The endpoints for your Cloudera Data Engineering Service and Virtual Clusters changes the following ways:

For Cloudera Embedded Container Service, endpoints will change if you upgrade to Cloudera Data Services on premises 1.5.5 or higher versions. For more information, see Pre-upgrade - Upgrading Cloudera Data Engineering service.
For OpenShift Container Platform, endpoints will remain the same if you are upgrading to Cloudera Data Services on premises 1.5.5 or 1.5.5 SP1. If you are upgrading to Cloudera Data Services on premises 1.5.5 SP2 or higher versions, the endpoints will change. For more information, see Pre-upgrade - Upgrading Cloudera Data Engineering service.

Does the upgrade create a new Cloudera Data Engineering service?

The Cloudera Data Engineering upgrade is a service-wide operation, affecting the Cloudera Data Engineering service and all associated Virtual Clusters. The process involves creating an exact replica of the existing Cloudera Data Engineering service and its Virtual Clusters, and then restoring all artifacts and data to this newly created set of Virtual Clusters.

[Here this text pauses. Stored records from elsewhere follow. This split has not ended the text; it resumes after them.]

Computed values

[GGA-PBEsol] Ta₂TiSi₃C₆ (space group P3m1, trigonal), neutral Si-on-Ta antisite defect (SiTa) (site 2 of 2), periodic cell with 36 atoms: density of states within about 0.4 eV of the Fermi level = 0.249 states/eV per atom
[HSE] AuIn₂ (space group P31m, trigonal), Ag atom occupying an Au lattice site (AgAu) (site 1 of 2), substitution level 1/9 (remark: doubtful: it includes the strain energy of another functional's geometry): substitution energy = 0.6 eV
[rev-vdW-DF2] MgTa3B8 (space group P6/mmm), Ag substituting for Mg, 1 in 4 (remark: doubtful: it includes the strain energy of another functional's geometry): substitution energy = 2.5 eV
[LDA] MoWPt₆Cu₄ (space group I4/mmm, tetragonal) (remark: doubtful: it includes the strain energy of another functional's geometry): energy of formation = -0.2 eV/atom
[HSE] Al5As3Sb2 (space group R3m), P substituting for As (site 1 of 3), 1 in 21: substitution energy = -0.1 eV
[optB86b-vdW] BaSrRh₂Co₂Sn₄ (space group Imma, orthorhombic): density of states within about 0.4 eV of the Fermi level = 0.834 states/eV per atom
[HSE] thortveitite-type In₂Si₂O₇, Mo atom occupying an In lattice site (MoIn), substitution level 1/6: lattice constant a = 6.619 Å, lattice constant b = 8.643 Å, lattice constant c = 4.693 Å, mean distance from the doped site to its 6 nearest neighbours = 2.125 Å, change in volume per atom = -0.566 %
[HSE] CoPdGe₄ (space group R3̄m, rhombohedral), neutral Pd vacancy defect (VPd), 24-atom simulation cell, with respect to the elemental phases (remark: doubtful: it includes the strain energy of another functional's geometry): defect formation energy = 2.2 eV
[MACE-MPA-0 (machine-learned potential)] Cu₇GaSi₂ (space group I4/mmm, tetragonal): shear modulus (Hill average) = 35.61 GPa, Young's modulus (Hill average) = 96.58 GPa, elastic constant C11 = 184.2 GPa, elastic constant C12 = 45.77 GPa, elastic constant C13 = 102.9 GPa, elastic constant C33 = 138.1 GPa
[HSE] MnFe₂Ni₃ (space group P4/nmm, tetragonal), (100) facet, 7.0 Å thin film (remark: doubtful): work function = 4.3 eV
[r²SCAN] LaBiTe (space group P4/nmm, tetragonal), I atom occupying a Te lattice site (ITe), substitution level 1/8 (remark: doubtful): substitution energy = -0.4 eV
[HSE12] Rh₃Cu (space group P6̄m2, hexagonal), (112̄0) facet, 5.3 Å thin film: work function = 4.3 eV
[PET-OMat-S (machine-learned potential)] Cu₂FeSiSe₄ (space group Fmm2, orthorhombic), Sb atom occupying a Si lattice site (SbSi), substitution level 1/4 (remark: doubtful): substitution energy = 0.9 eV
[r²SCAN] Ta₄Ru₅Zn (space group P4/mmm, tetragonal), (110) facet, 8.9 Å thin film: work function = 4.7 eV
[r2SCAN+rVV10] ZrTi2N (space group Cmmm), neutral Ti vacancy, 36-atom cell: density of states within about 0.4 eV of the Fermi level = 0.672 states/eV per atom
[HSE] ordered Hf₀.₈Zr₀.₂Co (space group P4/mmm, tetragonal): spin polarisation near the Fermi level = 64.21 %
[PBEsol+DMFT] TiCrMnAl (space group F4̄3m, cubic), (110) facet, 6.3 Å thin film: largest lasting moment of a d shell in the paramagnet = 3.435 μB, largest instantaneous moment of a d shell = 3.705 μB
[r²SCAN] Hf2Ti4In3 (space group C2/m), (100) surface, 6.9 Å film: surface energy = 1.7 J/m2
[HSE12s] Nb3Si2 (space group P4/mbm), Ir substituting for Nb (6-fold site), 16.7% Ir (remark: doubtful: the average over energy may be far from the value at the Fermi level itself, and can even change the other way): density of states within about 0.4 eV of the Fermi level = 0.467 states/eV per atom
[LDA] Zr6ZnSb2 (space group P31m), neutral Zr vacancy (11-fold site), 27-atom cell, from the pure elements (remark: doubtful: it includes the strain energy of another functional's geometry): defect formation energy = 3.2 eV
[r²SCAN] Cr₄SbSe₈ (space group R3̄m, rhombohedral), Cl atom occupying a Se lattice site (ClSe) (3-fold site), substitution level 1/16: density of states within about 0.4 eV of the Fermi level = 0.248 states/eV per atom, spin polarisation near the Fermi level = 79.41 %, net spin moment of the cell = 23.08 μB, largest spin moment on one atom = 3.276 μB
[GGA-PBEsol] BaCaZnIn (space group F4̄3m, cubic), (110) facet, 5.5 Å thin film: mean distance to the nearest neighbour = 3.023 Å, distance between the film's outermost nuclei = 4.138 Å, shortest distance between two atoms = 2.899 Å
[HSE] AuSn₄, (010)-cut slab, thickness ≈ 12 Å, Ge substituted for the outermost Sn: computed band gap = 0.0 eV
[AM05] AlN (space group P4₂/mnm, tetragonal), (110) facet, 5.6 Å thin film (remark: doubtful: it includes the strain energy of another functional's geometry): surface energy = 2.7 J/m2
[TM] SrFe₂Se₄ (space group I4/m, tetragonal): density of states within about 0.4 eV of the Fermi level = 0.478 states/eV per atom, spin polarisation near the Fermi level = 76.69 %, largest spin moment on one atom = 2.653 μB
[HSE] KCd₂Zn₂As₃ (space group R3̄m, rhombohedral), P atom occupying an As lattice site (PAs) (4-fold site), substitution level 1/12: substitution energy = 0.1 eV
[PBEsol+DMFT] MgCdCu2O4 (space group Cmmm): largest lasting moment of a d shell in the paramagnet = 0.930 μB, largest instantaneous moment of a d shell = 0.966 μB
[GAM] ZrOsAs (space group P6̄2m, hexagonal), (101̄0) facet, 22.7 Å thin film (remark: doubtful: it includes the strain energy of another functional's geometry): surface energy = 2.3 J/m2
[rVV10] 2H-WS2 (space group P63/mmc), Ba substituting for W, 1 in 8 (remark: doubtful: the moment doesn't fit the electron count, so bands are partly filled on this k-mesh): net spin moment of the cell = 0.562 μB, largest spin moment on one atom = 0.061 μB
[GGA-PBEsol] Ba₂La₄As₃N₂ (space group I4/mmm, tetragonal), (101) facet, 14.3 Å thin film: surface energy = 0.7 J/m2
[r²SCAN] Mg₃Ga (space group R3̄m, rhombohedral), neutral Mg vacancy defect (VMg) (site 1 of 2), Mg-rich limit, 32-atom supercell: defect formation energy = 0.6 eV
[HSE] TaAsTe (space group Immm, orthorhombic), (100) facet, 7.1 Å thin film: density of states within about 0.2 eV of the Fermi level = 0.500 states/eV per atom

Computed values

## hexagonal Zn3PtIr2La3 (P-62m, No. 189)
DFT (r2SCAN) results
number of electrons in occupied 5d states per La atom: 2.4
DOS-weighted average of E − EF over occupied La 5d states: -2.74 eV
number of electrons in occupied 4f states per La atom: 0.2
DOS-weighted average of E − EF over occupied La 4f states: -2.01 eV
number of electrons in occupied 5d states per Ir atom: 8.2
DOS-weighted average of E − EF over occupied Ir 5d states: -2.39 eV

## cubic RhFeTiGe (F-43m, No. 216)
DFT (r2SCAN) results
number of electrons in occupied 4s states per Ge atom: 1.4
DOS-weighted average of E − EF over occupied Ge 4s states: -10.13 eV
number of electrons in occupied 4p states per Ge atom: 3.2
DOS-weighted average of E − EF over occupied Ge 4p states: -4.41 eV

## cubic Pd4Co3SrO12 (Im-3, No. 204)
r2SCAN+U results
number of electrons in occupied 3d states per Co atom: 7.1
DOS-weighted average of E − EF over occupied Co 3d states: -3.95 eV
number of electrons in occupied 4d states per Pd atom: 8.0
DOS-weighted average of E − EF over occupied Pd 4d states: -4.23 eV
number of electrons in occupied 2p states per O atom: 5.0
DOS-weighted average of E − EF over occupied O 2p states: -4.27 eV

## triclinic TiRbCs2F6 (P-1, No. 2)
r2SCAN+U results
number of electrons in occupied 2p states per F atom: 5.7
barycentre of the filled part of the F 2p band referenced to the valence band edge Ev: -5.54 eV

## Ta2Se9 (C2/c)
r2SCAN+rVV10 results
number of electrons in occupied 5d states per Ta atom: 4.0
number of electrons in occupied 4p states per Se atom: 4.2
barycentre of the filled part of the Se 4p band referenced to the valence band edge Ev: -3.64 eV

## orthorhombic Sn3RhV12 (Pmmm, No. 47)
DFT (r2SCAN) results
number of electrons in occupied 3d states per V atom: 4.0
DOS-weighted average of E − EF over occupied V 3d states: -1.55 eV
number of electrons in occupied 4d states per Rh atom: 8.2
DOS-weighted average of E − EF over occupied Rh 4d states: -3.49 eV
number of electrons in occupied 5s states per Sn atom: 1.3
DOS-weighted average of E − EF over occupied Sn 5s states: -8.67 eV

## monoclinic CuAgSrSe2 (C2/m, No. 12)
DFT (r2SCAN) results
number of electrons in occupied 4d states per Ag atom: 9.8
barycentre of the filled part of the Ag 4d band referenced to the valence band edge Ev: -4.16 eV
number of electrons in occupied 3d states per Cu atom: 9.8
barycentre of the filled part of the Cu 3d band referenced to the valence band edge Ev: -2.23 eV
number of electrons in occupied 4p states per Se atom: 5.1
barycentre of the filled part of the Se 4p band referenced to the valence band edge Ev: -3.24 eV

## V2IrGa (Immm)
DFT (r2SCAN) results
number of electrons in occupied 4p states per Ga atom: 2.5
DOS-weighted average of E − EF over occupied Ga 4p states: -4.01 eV

## PdCu9Au2 (P4/mmm)
DFT (r2SCAN) results
number of electrons in occupied 4d states per Pd atom: 9.5
DOS-weighted average of E − EF over occupied Pd 4d states: -3.15 eV
number of electrons in occupied 3d states per Cu atom: 9.8
DOS-weighted average of E − EF over occupied Cu 3d states: -2.67 eV
number of electrons in occupied 5d states per Au atom: 9.7
DOS-weighted average of E − EF over occupied Au 5d states: -5.26 eV

## triclinic UIn2HgI6 (P1, No. 1)
r2SCAN+U results
number of electrons in occupied 5f states per U atom: 2.8
barycentre of the filled part of the U 5f band referenced to the valence band edge Ev: -1.28 eV
number of electrons in occupied 5p states per I atom: 5.2
barycentre of the filled part of the I 5p band referenced to the valence band edge Ev: -1.95 eV

## trigonal Sn2Ag2HfSc (P3m1, No. 156)
DFT (r2SCAN) results
number of electrons in occupied 3d states per Sc atom: 1.9
DOS-weighted average of E − EF over occupied Sc 3d states: -1.94 eV
number of electrons in occupied 5d states per Hf atom: 3.1
DOS-weighted average of E − EF over occupied Hf 5d states: -2.38 eV
number of electrons in occupied 4d states per Ag atom: 9.7
DOS-weighted average of E − EF over occupied Ag 4d states: -5.91 eV

## cubic AuSrBaAs (F-43m, No. 216)
r2SCAN+rVV10 results
number of electrons in occupied 5p states per Ba atom: 6.0
barycentre of the filled part of the Ba 5p band referenced to the valence band edge Ev: -13.35 eV
number of electrons in occupied 5d states per Au atom: 9.9
barycentre of the filled part of the Au 5d band referenced to the valence band edge Ev: -3.94 eV
number of electrons in occupied 4s states per As atom: 1.8
barycentre of the filled part of the As 4s band referenced to the valence band edge Ev: -9.38 eV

DFT results

At the PET-OMat-S (machine-learned potential) level, Sn2Au3Ni3 (space group R-3m) (ε_biax = +1.5% in the (11-20) plane) shows an E_strain of 1.742 meV/atom and a half-trace of the in-plane stress tensor (compression negative) of 1.031 GPa.

According to PBE+D3(BJ), epsilon-InSe (ε_biax = +2% in the (0001) plane) has a strain perpendicular to the (0001) plane of -1.698 %.

At the PW91 level, wurtzite CuCl (space group P6_3mc) (ε_biax = +0.5% in the (0001) plane) shows a mean atomic volume of 20.5 Å^3/atom. Measurements on unstrained CuCl (P63mc) find a volume of 21.25 Å³/atom (diffraction).

At the DFT-PBEsol level, rocksalt BeSe shows a bulk modulus K of 94 GPa. As measured, BeSe (F-43m) has a bulk modulus of 92.2 GPa.

According to MACE-MPA-0 (machine-learned potential), AlRh (space group Pm-3m) (constrained to the NiAl lattice) has a bulk modulus K of 342 GPa.

At the MACE-MPA-0 (machine-learned potential) level, PbZrSr2O6 (space group Fm-3m) shows a shear modulus (VRH average) of 65.93 GPa, a modulus of elasticity (Hill average) of 170.7 GPa, an elastic modulus C11 of 259.1 GPa, an elastic modulus C12 of 78.17 GPa and an elastic modulus C44 of 53.25 GPa.

According to PET-OMAD-S (machine-learned potential), InCuNa2P2 (space group P-4m2) has a frequency of the lowest Γ-point optical mode (negative values denote imaginary frequencies) of 74.83 cm⁻¹.

At the DFT-PBE level, InSc3O6 (space group R-3) shows an elastic modulus C33 of 235.2 GPa and an elastic modulus C44 of 72.90 GPa.

At the DFT-PBEsol level, Sn3SiO8 (space group Pmmm) shows a mean atomic volume of 11.2 Å^3/atom.

According to DFT-PBEsol, NiFe7 (space group P-6m2) (under uniaxial strain of -2% in the [0001] direction) has a density of states within about 0.2 eV of the Fermi energy of 1.232 states/eV per atom, a spin polarization near EF of -4.99 %, a maximum site-projected spin moment of 0.735 Bohr magnetons, an E_strain of 6.064 meV/atom and a uniaxial stress σ (positive in tension) of -9.684 GPa.

At the DFT-PBE level, Ga2CuAgSe4 (space group I-4) (ε_biax = +2% in the (001) plane) shows an a of 5.958 angstrom, a unit cell dimension c of 11.06 angstrom, a mass density of 5.301 g cm⁻³, an average distance from each atom to its closest neighbor of 2.495 angstrom, a minimum distance from Se to its nearest neighbors of 2.469 angstrom and a maximum first-shell Se–neighbour separation r_max of 2.654 angstrom.

At the PBEsol+D3 level, ZnCd5S5Se (space group P31m) shows a mean atomic volume of 23.8 Å^3/atom.

According to DFT (LDA), Y2LiNaSe4 (space group Cm) has a hole effective mass (harmonic mean over directions) of 0.381 m_e.

At the r²SCAN0 level, Ga2PN (space group P-4m2) shows a computed bandgap energy of 2.20 eV.

At the revTPSS level, HFeO2 (space group P-1) (remark: doubtful) shows a hole effective mass (harmonic mean over directions) of 2.567 m_e.

At the HSE06@PBE level, Al3InP2As2 (space group Pmm2) shows a computed Eg^dir of 2.035 eV.

According to DFT (LDA), HfOS (space group P-4m2) has a computed Eg^dir of 1.627 eV.

According to DFT-PBE, body-centered tetragonal ZnO (ε_biax = +0.5% in the (001) plane) has a mean atomic volume of 13.1 Å^3/atom. When unstrained ZnO (P63mc) is measured, the volume is 11.90 Å³/atom (298 K, diffraction).

According to DFT-PBE, Pb2SO5 (space group C2/m) (+1% biaxial strain in the (001) plane) has an E_strain of 0.602 meV/atom and a half-trace of the in-plane stress tensor (compression negative) of 0.691 GPa.

At the DFT-PBEsol level, Fe3Mn (space group P4/mmm) shows a formation energy of 0.04 eV per atom.

According to DFT-PBEsol, wurtzite InP has a frequency of the lowest Γ-point optical mode (negative values denote imaginary frequencies) of 50.35 cm⁻¹.

At the SevenNet-0 (machine-learned potential) level, fcc Au ((001)-plane biaxial strain: +4.5%, cell clamped out of plane) shows an E_strain of 52.56 meV/atom and a half-trace of the in-plane stress tensor (compression negative) of 9.110 GPa.

At the DFT-r2SCAN level, CdLu (space group Pm-3m) (constrained to the SmCd lattice) shows a density of states within about 0.2 eV of the Fermi energy of 0.684 states/eV per atom and an avg. Fermi velocity vF of 6.231 10⁵ m/s.

At the PBE+D3 level, SnSi7C8 (space group R3m) (ε_biax = +1% in the (0001) plane) shows a computed bandgap energy of 0.68 eV.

Do I need to create the Python environment (pyenv) that existed in the previous version?

The Cloudera Data Engineering upgrade process does not restore the pyenv environment from the backed-up cluster. You must recreate the pyenv manually in each Virtual Cluster after the upgrade.

Will my Job runs be restored after upgrading?: After a successful restore, you will be able to see your previous Job runs and their associated Spark Job logs. However, Airflow Job logs are not included in the restore.
How much time does a Cloudera Data Engineering upgrade take?: The total time depends on the number of Virtual Clusters and the number of Jobs associated with each Virtual Cluster. Generally, the service creation takes approximately 15 minutes and after that, each Virtual Cluster creation might also take 15 minutes per Virtual Cluster. The restoration of jobs and other data per Virtual Cluster will then take a proportional amount of time based on the volume of Jobs you have.; Example: Restoring a Service that includes two Virtual Clusters, each having 100 jobs might take approximately one hour.

From which node do I run the upgrade script?

For Cloudera Embedded Container Service, the upgrade instructions must be executed on a worker node in the Cloudera Embedded Container Service environment.
For OpenShift Container Platform, you can perform the upgrade instructions from any edge node, provided it has Docker installed and connectivity to your OpenShift Container Platform cluster. If you encounter errors related to name resolution, for example, the failure in name resolution error, include the --network=host argument in your Docker command.

When can I delete my old service?

After successfully completing the restore operation and verifying that jobs are running, you can proceed with the deletion of the old service.